Last week, World Literature Today announced the formal launch of the 2013 Puterbaugh Festival website:
The Puterbaugh Festival started in 1968 and originally focused on literature from the Hispanic world, but has since expanded its focus to literatures from all language groups across the world (from World Literature’s Today’s website), with a strong emphasis throughout the festival on personalized interaction between the writer and the public, especially students:
Past Puterbaugh Fellows include an impressive list of past and future Nobel Prize winners, including Octavio Paz (1971), Mario Vargas Llosa (1977), J.M.G. Le Clézio (1997), Czesław Miłosz (1999), Kenzaburo Oe (2001), J.M. Coetzee (2003, and Orhan Pamuk (2006), as well as a long list of international literary luminaries who never won the Nobel but could have, including Jorge Luis Borges (1969, the Festival’s second year), Yves Bonnefoy (1979), and Carlos Fuentes (1983), among others.
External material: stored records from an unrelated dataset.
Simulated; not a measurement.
{"formula": "C10H15LiO2S", "space_group": "P-1", "property": "spin–orbit splittings at the band edges", "method": {"name": "r²SCAN with spin–orbit coupling", "program": "dft", "known_error": "In our tests on 11 semiconductors with no atom heavier than tellurium, r²SCAN's split-off energies were typically 5% under the measured ones (in Carrier and Wei, arXiv:cond-mat/0403409), while its gaps are usually too narrow, and its spin splittings have had only one test against measurement (Sakano et al., arXiv:1205.3005)."}, "notes": ["The bands, and so the gap, were made self-consistent with spin–orbit coupling, with no atom moved.", "The crystal has an inversion, which with time reversal keeps every level twofold, so no band's spins are split.", "Coordinates of k are in the reciprocal axes of the conventional cell.", "The remaining notes are on the crystal's structure and ground state.", "In a crystal of molecules, the gap in r²SCAN+rVV10 was typically 35 to 45% narrower than by G₀W₀ in our tests."], "structure": {"cell": {"a": 8.164, "b": 8.022, "c": 9.783, "alpha": 100.91, "beta": 108.53, "gamma": 112.99}, "sites": [["Li", "2i", 0.0889, 0.4276, 0.4558], ["H", "2i", 0.0498, 0.0345, 0.1509], ["H", "2i", 0.0723, 0.7199, 0.0688], ["H", "2i", 0.0762, 0.2712, 0.1717], ["H", "2i", 0.1223, 0.119, 0.6829], ["H", "2i", 0.1496, 0.95, 0.5568], ["H", "2i", 0.2736, 0.8628, 0.959], ["H", "2i", 0.2821, 0.09, 0.0185], ["H", "2i", 0.3175, 0.4489, 0.0541], ["H", "2i", 0.3368, 0.8856, 0.4554], ["H", "2i", 0.3602, 0.7606, 0.2988], ["H", "2i", 0.3781, 0.9284, 0.7731], ["H", "2i", 0.3782, 0.247, 0.4941], ["H", "2i", 0.4397, 0.1736, 0.8573], ["H", "2i", 0.4381, 0.1442, 0.3512], ["H", "2i", 0.4526, 0.3761, 0.3767], ["C", "2i", 0.0078, 0.868, 0.8205], ["C", "2i", 0.0173, 0.3441, 0.8748], ["C", "2i", 0.0616, 0.6481, 0.2749], ["C", "2i", 0.0751, 0.4467, 0.6724], ["C", "2i", 0.145, 0.9921, 0.6676], ["C", "2i", 0.2192, 0.4324, 0.9419], ["C", "2i", 0.2318, 0.9643, 0.9184], ["C", "2i", 0.2797, 0.7413, 0.371], ["C", "2i", 0.3207, 0.0238, 0.8065], ["C", "2i", 0.4753, 0.2797, 0.4361], ["O", "2i", 0.021, 0.1688, 0.3373], ["O", "2i", 0.3232, 0.6246, 0.4554], ["S", "2i", 0.3033, 0.525, 0.8179]], "relaxed_in": "r²SCAN+rVV10", "starting_structure": "a measured one from the Crystallography Open Database"}, "values": {"r²SCAN_gap_without_the_coupling_eV": 4.22, "r²SCAN_gap_with_the_coupling_eV": 4.22, "valence_top_at": "zone-boundary point k = (0.5, −0.5, 0)", "conduction_bottom_at": "near k = (−0.5, 0.21, 0.04)", "valence_spin_splitting_meV": 0, "valence_spin_splitting_coefficient_α_eV_Å": 0, "conduction_spin_splitting_meV": 0, "conduction_spin_splitting_coefficient_α_eV_Å": 0}, "ground_state": {"method": "r²SCAN+rVV10", "program": "dft", "energy_above_hull_meV_per_atom": 227, "magnetic_order": "none"}, "notes_on_the_results": {"notes": ["Without the coupling, the valence edge at the zone-boundary point k = (0.5, −0.5, 0) has three levels within 114 meV. With it, the second pair of levels there lies 55 meV lower than the first, and the third 114 meV lower. The closest fit to one threefold level has a split-off energy of under 1 meV. That doesn't count as a value, since unrelated levels can fit so small an energy by chance.", "Without the coupling, the conduction edge isn't a threefold level that lies clear of the other bands, so it gets no split-off energy."]}, "run_times": {"this_property": ["r²SCAN single point, 2 runs (58 atoms): 5 s (18 k-points) and 22 s (100 k-points) on 16 vCPUs.", "r²SCAN single point with band energies, 2 runs (58 atoms, 18 k-points): 9 s (bands at 38 k-points) and 17 s (bands at 98 k-points) on 16 vCPUs (AMD EPYC).", "r²SCAN+SOC single point with band energies (58 atoms, 18 k-points, with a search for the band edges over many further k-points): 18 s on 16 vCPUs (AMD EPYC).", "Together these used 19 vCPU-minutes."]}}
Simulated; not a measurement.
{"formula": "VMn2Pd6", "space_group": "Fmmm", "property": "altermagnetism and spin splitting", "method": {"name": "r²SCAN", "program": "dft", "known_error": "Its classing of a given order agreed with a second analysis for all 137 antiferromagnets in our tests, so it is as sure as the calculated order and structure."}, "notes": ["In the calculated order, spins are opposed in all of the Mn–V pairs at 2.79 Å and in all of the Mn–Mn pairs at 2.79 Å. The real crystal's pattern can be another.", "The remaining notes are on the crystal's structure and ground state.", "r²SCAN can give a metal moments that are too large, or that the real one lacks, and can choose the wrong order."], "caution": "The crystal's structure or ground state is in some doubt; see the notes after the results.", "values": {"is_altermagnet": false, "largest_spin_moment_within_a_sphere_μB": 3.99}, "structure": {"cell": {"a": 3.951, "b": 11.331, "c": 11.819}, "sites": [["V", "4a", 0, 0, 0], ["Mn", "8i", 0, 0, 0.3334], ["Pd", "8h", 0, 0.3404, 0], ["Pd", "16m", 0, 0.1605, 0.1655]], "relaxed_in": "r²SCAN", "starting_structure": "a calculated one from the Alexandria database"}, "ground_state": {"method": "r²SCAN", "program": "dft", "energy_above_hull_meV_per_atom": 27, "magnetic_order": "antiferromagnetic"}, "notes_on_the_results": {"notes": ["It isn't an altermagnet, since a translation takes one spin's atoms to the other's, which makes the two spins' bands the same at every k-point. None of the orders that were searched is one.", "The remaining notes are on the crystal's structure and ground state.", "The crystal's relaxation moved far from the starting structure."]}}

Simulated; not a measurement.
{"formula": "NaAlSiO4", "space_group": "Pca2_1", "property": "orbital make-up of the electronic states", "method": {"name": "r²SCAN, with Löwdin's projections of the states", "program": "our DFT code", "known_error": "In our tests on 61 crystals, our DFT code and VASP agreed within 0.05 eV on a centre and 1 point on a share nine times in ten, but another choice of orbitals often changes a share by 10 to 60% of itself, and typically moves a centre by 0.1 eV, or by 0.3 for an early metal's d and 0.7 for a metal's p."}, "notes": ["Our DFT code projects the states on free atoms' orbitals, made orthogonal by Löwdin's method, and our own script averages over energy, so counts and shares are approximate.", "A shell's centre is the mean energy of the middle 80% of its filled states, over all its element's atoms, and its marks are the means around their 10% and 90% points. Its count includes its share of the bonds, so a formally empty shell has one too.", "What a shell has below the lowest energy that is counted, as in the 2s bands of N, O and F, is left out, so its count can be short.", "Energies are from the valence-band top, and states are counted down to −12 eV. A shell may have gaps between its marks, so its centre is a mean and needn't be a level. Weight in a distant band can pull a mark far out, and the centre too.", "The shares of the highest filled and the lowest empty state are means over any states that are degenerate with them. Those within 0.3 eV can differ, since a flatter band nearby can outweigh that state.", "The remaining notes are on the crystal's structure and ground state.", "The gap in r²SCAN is typically 20 to 30% too narrow, by our tests."], "caution": "Some of these results are doubtful; see the notes after them.", "structure": {"cell": {"a": 10.259, "b": 5.16, "c": 13.999}, "sites": [["Na", "4a", 0.0243, 0.0487, 0], ["Na", "4a", 0.2123, 0.5582, 0.2476], ["Al", "4a", 0.0274, 0.9404, 0.7491], ["Al", "4a", 0.2203, 0.5472, -0.003], ["Si", "4a", 0.0312, 0.4412, 0.6224], ["Si", "4a", 0.2225, 0.0468, 0.3741], ["O", "4a", 0.0024, 0.856, 0.1515], ["O", "4a", -0.0075, 0.6241, 0.7124], ["O", "4a", 0.0575, 0.4882, 0.0296], ["O", "4a", 0.0708, 0.9875, 0.3482], ["O", "4a", 0.1837, 0.483, 0.5975], ["O", "4a", 0.1908, 0.9628, 0.7825], ["O", "4a", 0.2632, 0.8754, 0.4667], ["O", "4a", 0.2444, 0.3517, 0.3979]], "relaxed_in": "r²SCAN", "starting_structure": "a measured one from the Crystallography Open Database"}, "values": {"filled_shells": {"Al 3p": {"electrons_per_atom": 0.7, "centre_eV": -3.32, "lower_mark_eV": -5.3, "upper_mark_eV": -1.3}, "Si 3p": {"electrons_per_atom": 0.9, "centre_eV": -3.79, "lower_mark_eV": -5.0, "upper_mark_eV": -1.8}, "O 2p": {"electrons_per_atom": 5.2, "centre_eV": -2.17, "lower_mark_eV": -5.2, "upper_mark_eV": -0.4}}, "shares_within_0.3_eV_of_the_valence_band_top_percent": {"O 2p": 98, "Al 3p": 1, "the rest": 1}, "shares_within_0.3_eV_of_the_conduction_band_bottom_percent": {"O 2p": 2, "Al 3p": 1, "the rest": 96}, "shares_of_the_highest_filled_state_percent": {"O 2p": 99, "the rest": 1}, "shares_of_the_lowest_empty_state_percent": {"the rest": 100}}, "ground_state": {"method": "r²SCAN", "program": "our DFT code", "energy_above_hull_meV_per_atom": 0, "magnetic_order": "none"}, "notes_on_the_results": {"notes": ["The rest of the states lies in shells that aren't named, such as most elements' outer s, or in no orbital, as between the atoms. At the conduction-band bottom it is so large that the named shells are a poor description. Most metals' empty p shells aren't projected on, so their neighbours' counts and shares take in part of that weight."]}, "run_times": {"this_property": ["Our DFT code, r²SCAN single point with density of states (56 atoms, 45 k-points, 264-point k-mesh for the density of states): 4.0 min on 16 vCPUs (AMD EPYC)."]}}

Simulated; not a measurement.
{"formula": "KZnP", "space_group": "P6_3/mmc", "property": "electric field gradients and quadrupole couplings", "method": {"name": "r²SCAN", "program": "dft", "known_error": "In our tests on 74 crystals, 83 quadrupole couplings of various elements lay typically 10% from the measured ones, and within 25% four times in five, though small ones can be far off."}, "notes": ["The gradients are for atoms at rest. Vzz is the tensor's principal value of largest size. A coupling is the size of eQVzz/h, for the isotope's tabulated quadrupole moment Q (Stone, IAEA, INDC(NDS)-0833, 2021).", "The remaining notes are on the crystal's structure and ground state.", "The gap in r²SCAN is typically 20 to 30% too narrow, by our tests."], "structure": {"cell": {"a": 4.061, "c": 10.148}, "sites": [["K", "2a", 0, 0, 0], ["Zn", "2c", "1/3", "2/3", 0.25], ["P", "2d", "1/3", "2/3", 0.75]], "relaxed_in": "r²SCAN", "starting_structure": "a measured one from the Crystallography Open Database"}, "values": {"sites": {"K": {"Vzz_1e21_V_per_m2": -1.91, "asymmetry": 0.0, "isotope": "39K", "quadrupole_coupling_size_MHz": 2.79, "highest_NQR_line_MHz": 1.4}, "Zn": {"Vzz_1e21_V_per_m2": 14.4, "asymmetry": 0.0, "Vzz_axis": "along c", "isotope": "67Zn", "quadrupole_coupling_size_MHz": 42.4, "highest_NQR_line_MHz": 12.7}, "P": {"Vzz_1e21_V_per_m2": -1.67, "asymmetry": 0.0}}}, "ground_state": {"method": "r²SCAN", "program": "dft", "energy_above_hull_meV_per_atom": 0, "magnetic_order": "none"}, "run_times": {"this_property": ["r²SCAN single point with electric field gradients (6 atoms, 324 k-points): 5 s on 4 vCPUs (AMD EPYC)."]}}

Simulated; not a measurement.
{"formula": "ZrTi2NiPd3As4", "space_group": "Pm", "property": "plasma frequency and Fermi velocity", "method": {"name": "r²SCAN", "program": "The DFT code and BoltzTraP2 26.3.1", "known_error": "In our tests on 28 metals, its plasma frequencies missed the measured ones by 13% in the median and were mostly too high, most of all in the magnets Fe and FeSn, at 1.7 and 2.6 times the measured."}, "notes": ["BoltzTraP2 interpolated the bands from 819 irreducible k-points. The sums over the Fermi surface are at 300 K, without spin–orbit coupling. The plasma frequency is Drude's, unscreened. All electrons are taken to have one mean free path λ, which isn't calculated. Correlations that make electrons heavier are left out."], "caution": "Some of these results are doubtful; see the notes after them.", "structure": {"cell": {"a": 6.421, "b": 3.784, "c": 7.561, "beta": 92.36}, "sites": [["Zr", "1a", 0, 0, 0], ["Ti", "1a", 0.4991, 0, 0.1267], ["Ti", "1b", 0.9219, 0.5, 0.6276], ["Ni", "1b", 0.3101, 0.5, 0.8745], ["Pd", "1a", 0.1025, 0, 0.3823], ["Pd", "1a", 0.5985, 0, 0.7408], ["Pd", "1b", 0.8221, 0.5, 0.2552], ["As", "1a", 0.206, 0, 0.6983], ["As", "1a", 0.6837, 0, 0.4316], ["As", "1b", 0.2407, 0.5, 0.1872], ["As", "1b", 0.6936, 0.5, 0.9371]], "relaxed_in": "r²SCAN", "starting_structure": "a calculated one from the Open Quantum Materials Database"}, "values": {"plasma_frequency_eV": 1.03, "rms_fermi_velocity_1e5_m_per_s": 2.25, "resistivity_times_mean_free_path_1e-16_ohm_m2": 108, "lowest_plasma_frequency_eV": 0.86, "highest_plasma_frequency_eV": 1.12, "resistivity_times_mean_free_path_along_best_axis_1e-16_ohm_m2": 89.2, "resistivity_times_mean_free_path_along_worst_axis_1e-16_ohm_m2": 163}, "ground_state": {"method": "r²SCAN", "program": "dft", "energy_above_hull_meV_per_atom": 31, "magnetic_order": "none"}, "notes_on_the_results": {"notes": ["The plasma frequency is 1.12 eV at 20° from [101], 1.09 along b and 0.86 at 11° from [10−1], with a root mean square of 1.03. On their own k-mesh, these sums have 0.13 states per eV and atom at the Fermi level.", "The resistivity times λ is 89.2 × 10⁻¹⁶ Ω m² along b, 96.1 at 23° from [101] and 163 at 14° from [10−1], with a harmonic mean of 108.", "In this method it has few carriers, whose number rests on a slight overlap of the bands, so these figures are only rough."]}, "run_times": {"this_property": ["r²SCAN single point with band energies, 5 runs (11 atoms, 240 k-points): from 19 s (bands at 117 k-points) to 38 s (bands at 320 k-points) on 16 vCPUs (AMD EPYC), summing to 2.6 min.", "BoltzTraP2, band interpolation and Boltzmann transport, 3 runs (11 atoms, 5 bands): from 2 s (117 irreducible k-points) to 4 s (819 irreducible k-points) on 4 vCPUs (Intel Xeon), summing to 8 s.", "Together these used 42 vCPU-minutes."]}}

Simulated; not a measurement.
{"formula": "Ba2SrSb2", "space_group": "P-3m1", "property": "band gap under pressure", "method": {"name": "r²SCAN+rVV10, from cells of slightly less and more volume with the shape and atoms relaxed, at 0 K", "program": "dft", "known_error": "In our tests of r²SCAN on nine mostly stiff crystals without moments, the gap's dE/d ln V was on average 1.0 eV from the measured one and its dE/dP 7 meV per GPa, though a soft crystal's error per GPa can be many times that."}, "notes": ["The slopes leave out spin–orbit coupling, which can change them."], "caution": "Some of these results are doubtful; see the notes after them.", "values": {"gap_slope_with_pressure_meV_per_GPa": -75.4, "gap_slope_with_log_volume_eV": 2.23, "least_direct_gap_slope_with_log_volume_eV": null, "hydrostatic_bulk_modulus_GPa": 29.5}, "structure": {"cell": {"a": 5.769, "c": 7.328}, "sites": [["Ba", "2d", "1/3", "2/3", 0.3037], ["Sr", "1a", 0, 0, 0], ["Sb", "2d", "1/3", "2/3", 0.796]], "relaxed_in": "r²SCAN+rVV10", "starting_structure": "a guess, made by putting other elements into another crystal's structure, and relaxing or resizing it with learned potentials"}, "ground_state": {"method": "r²SCAN+rVV10", "program": "dft", "energy_above_hull_meV_per_atom": 55, "band_gap_eV": 0.49, "band_gap_with_spin_orbit_eV": 0.47, "magnetic_order": "none"}, "notes_on_the_results": {"notes": ["With 2% less and more volume (steps of 0.02 in ln V), and the shape and atoms relaxed, the pressure changes by +0.62 and −0.57 GPa, which is a bulk modulus of 29.5 GPa. Each 1% of volume changes a by 0.29% and c by 0.42%.", "The r²SCAN+rVV10 gap changes by −46 meV when squeezed and by +43 meV when stretched, so dE/d ln V is 2.23 eV and dE/dP is −75.4 meV per GPa.", "The least direct gap changes by −26 meV when squeezed and by −24 meV when stretched. Those make no single slope. The squeezed side alone gives a dE/d ln V of 1.29 eV and the stretched side −1.21, and neither counts as a result.", "The remaining notes are on the crystal's structure and ground state.", "In r²SCAN+rVV10, a gap as narrow as this crystal's is often half the real one, or less."]}, "run_times": {"this_property": ["r²SCAN+rVV10 relaxation in a fixed cell, 7 runs (5 atoms, 240 k-points): from 3 s to 11 s (both of those: 1 step) on 16 vCPUs, summing to 55 s.", "r²SCAN+rVV10 single point with band energies, 3 runs (5 atoms, bands at 36 k-points): from 22 s (135 k-points) to 23 s (144 k-points) on 4 vCPUs (Intel Xeon), summing to 68 s.", "Together these used 19 vCPU-minutes."]}}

The most recent Puterbaugh Fellows have been Bei Dao (China — 2008), Sherman Alexie (USA — 2010), Dacia Maraini (Italy — 2011), and Marina Carr (Ireland — 2012).
Between World Literature Today, the Puterbaugh and Neustadt Festivals of International Literature and Culture, the Neustadt Prize, and the University of Oklahoma Press, something special is going on with the promotion and support of international literature in Norman.